Friday, July 13, 2012

`A Singular Sweet Scent in the Air'

Some smells are ambiguous, suggesting something edible but almost repellent, like strong cheeses. This is particularly true in other people’s houses. Is that cooking or sewage? Should I savor it or breathe through my mouth? Once as a reporter in Indiana, I accompanied police and volunteers on a search for a missing man. It was a bright autumn day and we walked through plowed fields, apple orchards and woodland. The air was fresh and alive with pleasant smells until another scent seeped in and a nearby searcher found the missing man’s body slumped against the trunk of a tree. I had smelled decomposition before but the gradual transition from apples and goldenrod to rotting flesh was jolting and, like many smells, is preserved in olfactory memory. 

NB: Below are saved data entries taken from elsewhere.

Calculated properties

Task: estimate the ωB97M-V//ωB97X-D3(BJ) result for dissociative electron attachment to gas-phase SnF2I yielding SnFI⁻ + F (remark: not checked against measurements).
Answer: 0 K thermochemical threshold energy 1.41 eV

Task: estimate the PBE0-D3(BJ)//ωB97X-D3(BJ) result for the electron-induced loss of a singly charged hydrogen cation from gas-phase ZnH(OH) leaving neutral Zn(OH) and 2 free electrons (remark: not checked against measurements).
Answer: 0 K thermochemical threshold energy 16.96 eV

Task: estimate the B2GP-PLYP-D3(BJ)//ωB97X-D3(BJ) result for the gas-phase electron-impact dissociative ionization e + ReOCl3 → ReOCl2⁺ + Cl + 2e (remark: not checked against measurements; a ground state's spin is unsure).
Answer: 0 K thermochemical threshold energy 12.21 eV

Task: estimate the CCSD(T)//ωB97X-D3(BJ) result for V–H bond cleavage on electron attachment to gas-phase VH giving H⁻ and neutral V (remark: not checked against measurements; a ground state's spin is unsure).
Answer: 0 K thermochemical threshold energy 1.63 eV

Task: estimate the B2GP-PLYP-D3(BJ)//ωB97X-D3(BJ) result for the gas-phase DEA channel AlCl2(NSi2H6) + e⁻ → AlCl2 + NSi2H6⁻ (remark: not checked against measurements).
Answer: 0 K thermochemical threshold energy 1.93 eV

Q: What does r2SCAN-D4//ωB97X-D3(BJ) give for the gas-phase dissociative ionization e⁻ + Ir(iPr-amd) → Ir + iPr-amd⁺ (rearranged) + 2 e⁻ (iPr-amd: N,N'-diisopropylacetamidinato) (remark: not checked against measurements; includes a large, rough spin-orbit shift)?
A: The 0 K thermochemical threshold energy is 8.89 eV.

Q: What does r2SCAN-D4//ωB97X-D3(BJ) give for the gas-phase dissociative electron attachment e⁻ + CrOCl4 → CrCl4 + O⁻ (remark: not checked against measurements)?
A: The 0 K thermochemical threshold energy is 1.00 eV.

Task: estimate the ωB97M-V//ωB97X-D3(BJ) result for the gas-phase ion-pair formation e⁻ + Hf(MeCp)2Me(OMe) → Hf(MeCp)Me(OMe)⁺ + MeCp⁻ + e⁻ (remark: not checked against measurements).
Answer: 0 K thermochemical threshold energy 8.23 eV

Task: estimate the CCSD(T)//ωB97X-D3(BJ) result for the gas-phase dissociative electron attachment e⁻ + YCl2(OMe) → YCl(OMe)⁻ + Cl (remark: not checked against measurements).
Answer: 0 K thermochemical threshold energy 4.03 eV

Task: estimate the B2GP-PLYP-D3(BJ)//ωB97X-D3(BJ) result for the electron-induced loss of a singly charged hydrogen cation from gas-phase ReH4 leaving neutral ReH3 and 2 free electrons (remark: not checked against measurements; a ground state's spin is unsure).
Answer: 0 K thermochemical threshold energy 16.38 eV

Task: estimate the r2SCAN-D4//ωB97X-D3(BJ) result for the gas-phase dissociative electron attachment e⁻ + AsH2(NHMe) → AsH(NHMe)⁻ + H (remark: not checked against measurements).
Answer: 0 K thermochemical threshold energy 2.02 eV

Task: estimate the r2SCAN-D4//ωB97X-D3(BJ) result for the gas-phase dissociative electron attachment e⁻ + pyrimidine → C4H3N2⁻ (SMILES [c]1cncnc1) + H (remark: not checked against measurements).
Answer: 0 K thermochemical threshold energy 3.06 eV

Task: estimate the PBE0-D3(BJ)//ωB97X-D3(BJ) result for the gas-phase ion-pair formation e⁻ + GeI2 → GeI⁺ + I⁻ + e⁻ (remark: not checked against measurements).
Answer: 0 K thermochemical threshold energy 7.02 eV

Q: What does PBE0-D3(BJ)//ωB97X-D3(BJ) give for dissociative electron attachment to gas-phase GeCl3(OH) yielding Cl⁻ and GeCl2(OH) (remark: not checked against measurements)?
A: The 0 K thermochemical threshold energy is 0.29 eV.

Q: What does B2GP-PLYP-D3(BJ)//ωB97X-D3(BJ) give for the gas-phase ion-pair formation e⁻ + CH2BrI → CH2Br⁺ + I⁻ + e⁻ (remark: not checked against measurements)?
A: The 0 K thermochemical threshold energy is 7.76 eV.

Task: estimate the r2SCAN-D4//ωB97X-D3(BJ) result for the gas-phase dissociative electron attachment e⁻ + tmeda → (CH3)2NCH2CH2 + NMe2⁻ (parent molecule: tetramethylethylenediamine) (remark: not checked against measurements).
Answer: 0 K thermochemical threshold energy 2.45 eV

Q: What does ωB97M-V//ωB97X-D3(BJ) give for the gas-phase dissociative electron attachment e⁻ + iPr → C3H6 + H⁻ (parent molecule: isopropyl radical) (remark: not checked against measurements)?
A: The 0 K thermochemical threshold energy is 0.78 eV.

Q: What does PBE0-D3(BJ)//ωB97X-D3(BJ) give for the gas-phase dissociative electron attachment e⁻ + Si3Cl8 → Si(SiCl3)Cl2⁻ + SiCl3 (parent molecule: octachlorotrisilane) (remark: not checked against measurements)?
A: The 0 K thermochemical threshold energy is 0.10 eV.

Task: estimate the CCSD(T)//ωB97X-D3(BJ) result for dissociative electron attachment to gas-phase GaF3(CO) yielding F⁻ and GaF2(CO) (remark: not checked against measurements).
Answer: 0 K thermochemical threshold energy 2.21 eV

Task: estimate the CCSD(T)//ωB97X-D3(BJ) result for the gas-phase ion-pair formation e⁻ + CrO2Me2 → Cr(O)Me2⁺ + O⁻ + e⁻ (remark: not checked against measurements; some of this molecule's thresholds have a large triples correction; spin-contaminated).
Answer: 0 K thermochemical threshold energy 12.53 eV

Task: estimate the CCSD(T)//ωB97X-D3(BJ) result for the gas-phase dissociative electron attachment e⁻ + SiF2Cl → SiF2⁻ + Cl (remark: not checked against measurements).
Answer: 0 K thermochemical threshold energy 2.33 eV

Task: estimate the PBE0-D3(BJ)//ωB97X-D3(BJ) result for the gas-phase dissociative ionization e⁻ + TaCl4(NMe2) → TaCl3(NMe2) + Cl⁺ + 2 e⁻ (remark: not checked against measurements).
Answer: 0 K thermochemical threshold energy 16.75 eV

Task: estimate the ωB97M-V//ωB97X-D3(BJ) result for the electron-induced loss of a singly charged fluorine cation from gas-phase C2F3 leaving neutral C2F2 and 2 free electrons (parent molecule: trifluorovinyl radical) (remark: not checked against measurements).
Answer: 0 K thermochemical threshold energy 20.60 eV

Task: estimate the B2GP-PLYP-D3(BJ)//ωB97X-D3(BJ) result for dissociative electron attachment to gas-phase SiI3 yielding SiI2⁻ + I (remark: not checked against measurements).
Answer: 0 K thermochemical threshold energy -0.11 eV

Last weekend in the garden I smelled a musk-like scent, almost unpleasant but dubiously appealing. It was something in the soil, a rotting smell but drily rotting, redolent of minerals and decaying vegetation, not flesh. I localized but never found out what it was, and four days later, after much rain, it had vanished. Smells, like half-remembered pieces of music, sometimes nag at me, eluding identification. Here is Thoreau’s description of this phenomenon, from his journal entry for Sept. 12, 1851: 

“When I got into the Lincoln Road, I perceived a singular sweet scent in the air, which I suspected arose from some plant now in a peculiar state owing to the season, but though I smelled everything around, I could not detect it, but the more eagerly I smelled, the further I seemed to be from finding it; but when I gave up the search, again it would be wafted to me. It was one of the sweet scents which go to make the autumn air, which fed my sense of smell rarely and dilated my nostrils. I felt the better for it. Methinks that I possess the sense of smell in greater perfection than usual, and have the habit of smelling of every plant I pluck. How autumnal is the scent of rip grapes now by the roadside!”

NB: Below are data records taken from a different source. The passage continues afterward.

First-principles data

Calculations on Y3PtZn2 (space group #164) (constrained to the Sc3PtZn2 lattice) with hybrid DFT (HSE06) yield a density of states within about 0.2 eV of the Fermi level of 0.482 states/eV per atom.
With vdW-DF3-opt1, we obtain for YZn4Ag (space group F-43m) (on the lattice of YPd4Ag) a density of states within about 0.2 eV of the Fermi level of 0.515 states/eV per atom.
Calculations on Si5C (space group #156) (2 GPa) with hybrid DFT (HSE06) yield a density of states within about 0.2 eV of the Fermi level of 0.021 states/eV per atom.
Calculations on Pb5C4Ge (space group #119) (ε_biax = +1% in the (001) plane, all other strains zero) with rev-vdW-DF2 yield a density of states within about 0.2 eV of the Fermi level of 0.152 states/eV per atom.
Calculations on SrCdSi (space group #194) with SCAN yield a density of states within about 0.2 eV of the Fermi level of 0.165 states/eV per atom.
Calculations on Zr2MgIn (space group #47) (constrained to the Zr2ZnIn lattice) with hybrid DFT (HSE06) yield a density of states within about 0.2 eV of the Fermi level of 0.508 states/eV per atom and a mean Fermi velocity of 4.518 10⁵ m/s.
With rVV10, we obtain for VSe2 (space group #160) (3 GPa) a density of states within about 0.2 eV of the Fermi level of 0.442 states/eV per atom, a mean Fermi velocity of 1.922 10⁵ m/s, a spin polarisation near the Fermi level of -63.03 % and a largest spin moment on one atom of 0.856 μB.
Calculations on VCu3 (space group #221) (constrained to the VIr3 lattice) with hybrid DFT (HSE06) yield a density of states within about 0.2 eV of the Fermi level of 0.236 states/eV per atom, a spin polarisation near the Fermi level of -14.76 % and a largest spin moment on one atom of 2.808 μB.
With MN12-L, we obtain for LaRhP (space group #109) (-0.8% axial strain in the [110] direction) a density of states within about 0.2 eV of the Fermi level of 0.496 states/eV per atom.
Calculations on Sr2MgAu (space group #160) with DFT (LDA) yield a density of states within about 0.2 eV of the Fermi level of 0.704 states/eV per atom and a mean Fermi velocity of 4.482 10⁵ m/s.
Calculations on BaCuP (space group #194) with rSCAN yield a density of states within about 0.2 eV of the Fermi level of 0.122 states/eV per atom.
With HISS, we obtain for PdAuSn (space group #107) a density of states within about 0.2 eV of the Fermi level of 0.282 states/eV per atom.
With MVS, we obtain for Ba2Rh2Zn (space group #166) a density of states within about 0.2 eV of the Fermi level of 0.656 states/eV per atom.
Calculations on Ca4Pd4LiZn (space group #12) with hybrid DFT (HSE06) yield a density of states within about 0.2 eV of the Fermi level of 0.355 states/eV per atom.
With DFT-PBEsol, we obtain for Nb5Pd (space group #65) (biaxial ε_∥ = -1%, (010) plane) a density of states within about 0.2 eV of the Fermi level of 0.858 states/eV per atom, an energy relative to the unstrained cell of 3.033 meV/atom and a mean in-plane stress, positive in tension of -2.756 GPa.
Calculations on WAlO4 (space group #65) (biaxial ε_∥ = +2%, (001) plane) with hybrid DFT (HSE06) yield a density of states within about 0.2 eV of the Fermi level of 0.056 states/eV per atom, an energy relative to the unstrained cell of 12.87 meV/atom and a mean in-plane stress, positive in tension of 10.20 GPa.
With LDA (VWN), we obtain for RaNiBr6 (space group R-3m) a density of states within about 0.2 eV of the Fermi level of 0.467 states/eV per atom.
Calculations on Mg8In (space group #139) with LAK yield a density of states within about 0.2 eV of the Fermi level of 0.363 states/eV per atom.
Calculations on MgLuYAl (space group F-43m) with MS1 yield a density of states within about 0.2 eV of the Fermi level of 0.495 states/eV per atom and a mean Fermi velocity of 4.511 10⁵ m/s.
Calculations on RhPt3 (space group #47) with hybrid DFT (HSE06) yield a density of states within about 0.2 eV of the Fermi level of 1.303 states/eV per atom and a mean Fermi velocity of 3.853 10⁵ m/s.
Calculations on KAu2P2 (space group #139) with DFT-PBEsol yield a density of states within about 0.2 eV of the Fermi level of 0.240 states/eV per atom, a shear modulus (Hill average) of 25.65 GPa, a Young's modulus (Hill average) of 69.81 GPa, an elastic constant C11 of 109.5 GPa, an elastic constant C12 of 69.79 GPa and an elastic constant C13 of 66.11 GPa.
Calculations on In4AsSb3 (space group #160) with DFT (LDA) yield a density of states within about 0.2 eV of the Fermi level of 0.051 states/eV per atom.
With r²SCAN-L, we obtain for LaAuGa6 (space group #123) (biaxial ε_∥ = +2%, (100) plane) a density of states within about 0.2 eV of the Fermi level of 0.271 states/eV per atom, an energy relative to the unstrained cell of 3.524 meV/atom and a mean in-plane stress, positive in tension of 1.776 GPa.
Calculations on LaIr5Al2 (space group #139) (constrained to the LaPt5Al2 lattice) with DFT-PBEsol yield a density of states within about 0.2 eV of the Fermi level of 0.709 states/eV per atom.
Calculations on SrAuCuSi2 (space group I-4m2) (+0.8% uniaxial strain along [001]) with DFT (r2SCAN) yield a density of states within about 0.2 eV of the Fermi level of 0.296 states/eV per atom, an energy relative to the unstrained cell of 0.444 meV/atom and a uniaxial stress, positive in tension of 0.991 GPa.
With r²SCAN+SOC, we obtain for L12 ZrAl3 (space group #221) (6 GPa) a density of states within about 0.2 eV of the Fermi level of 0.416 states/eV per atom and a mean Fermi velocity of 7.580 10⁵ m/s.
Calculations on Ni2As (space group #129) (constrained to the Cu2As lattice) with DFT (r2SCAN) yield a density of states within about 0.2 eV of the Fermi level of 0.963 states/eV per atom, a Drude plasma energy (mean over directions) of 4.495 eV, a Drude plasma energy (in the basal plane) of 4.790 eV, a Drude plasma energy (along c) of 3.838 eV, a resistivity times mean free path, ρλ (mean over directions) of 8.390 10⁻¹⁶ Ω m² and a resistivity times mean free path, ρλ (in the basal plane) of 7.616 10⁻¹⁶ Ω m².
With AM05, we obtain for BeZnPb2P2As2 (space group #1) a density of states within about 0.2 eV of the Fermi level of 0.032 states/eV per atom.
Calculations on Hf2Zr3Zn (space group P4/mmm) with DFT (LDA) yield a density of states within about 0.2 eV of the Fermi level of 1.327 states/eV per atom.
Calculations on Zr2RuZn2 (space group #139) with AM05 yield a density of states within about 0.2 eV of the Fermi level of 0.750 states/eV per atom.
Calculations on TaPd (space group #129) (biaxial ε_∥ = -3%, (001) plane) with DFT (LDA) yield a density of states within about 0.2 eV of the Fermi level of 0.567 states/eV per atom.
With DFT (r2SCAN), we obtain for HfZr3CN2 (space group Imm2) (on the lattice of HfNb3CN2) a density of states within about 0.2 eV of the Fermi level of 0.594 states/eV per atom.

Thoreau’s quest to identify the seasonal scent reminds me of the enigmatic parable  he weaves into the conclusion of Walden (for a possible solution to it, see Guy Davenport’s “The Concord Sonata” in A Table of Green Fields, 1993):

“I long ago lost a hound, a bay horse, and a turtle-dove, and am still on their trail. Many are the travelers I have spoken concerning them, describing their tracks and what calls they answered to. I have met one or two who have heard the hound, and the tramp of the horse, and even seen the dove disappear behind a cloud, and they seemed as anxious to recover them as if they had lost them themselves.”

Sometimes, especially when he’s not harping on politics, Thoreau seems more alive than most people, his senses sharper and more acute. That’s when I like him most. Here’s another journal entry about smell, written just thirteen days after the one quoted above:

“Some men are excited by the smell of burning powder, but I thought in my dream last night how much saner to be excited by the smell of new bread.”

1 comment:

Roger Boylan said...

And then stray woodsmoke streaks through the air and I'm back, instantly, on the forested slopes of Mont Voiron, outside of Geneva, where even in the late 20th century, and only a few miles from the city's boulevards, there lived woodsmen and foresters in small huts, as their ancestors had since the Middle Ages, tending the forest. Having seen them, I feel, indeed, that I've seen the Middle Ages....sorry to go on like this. But the subject of olfactory association is vast.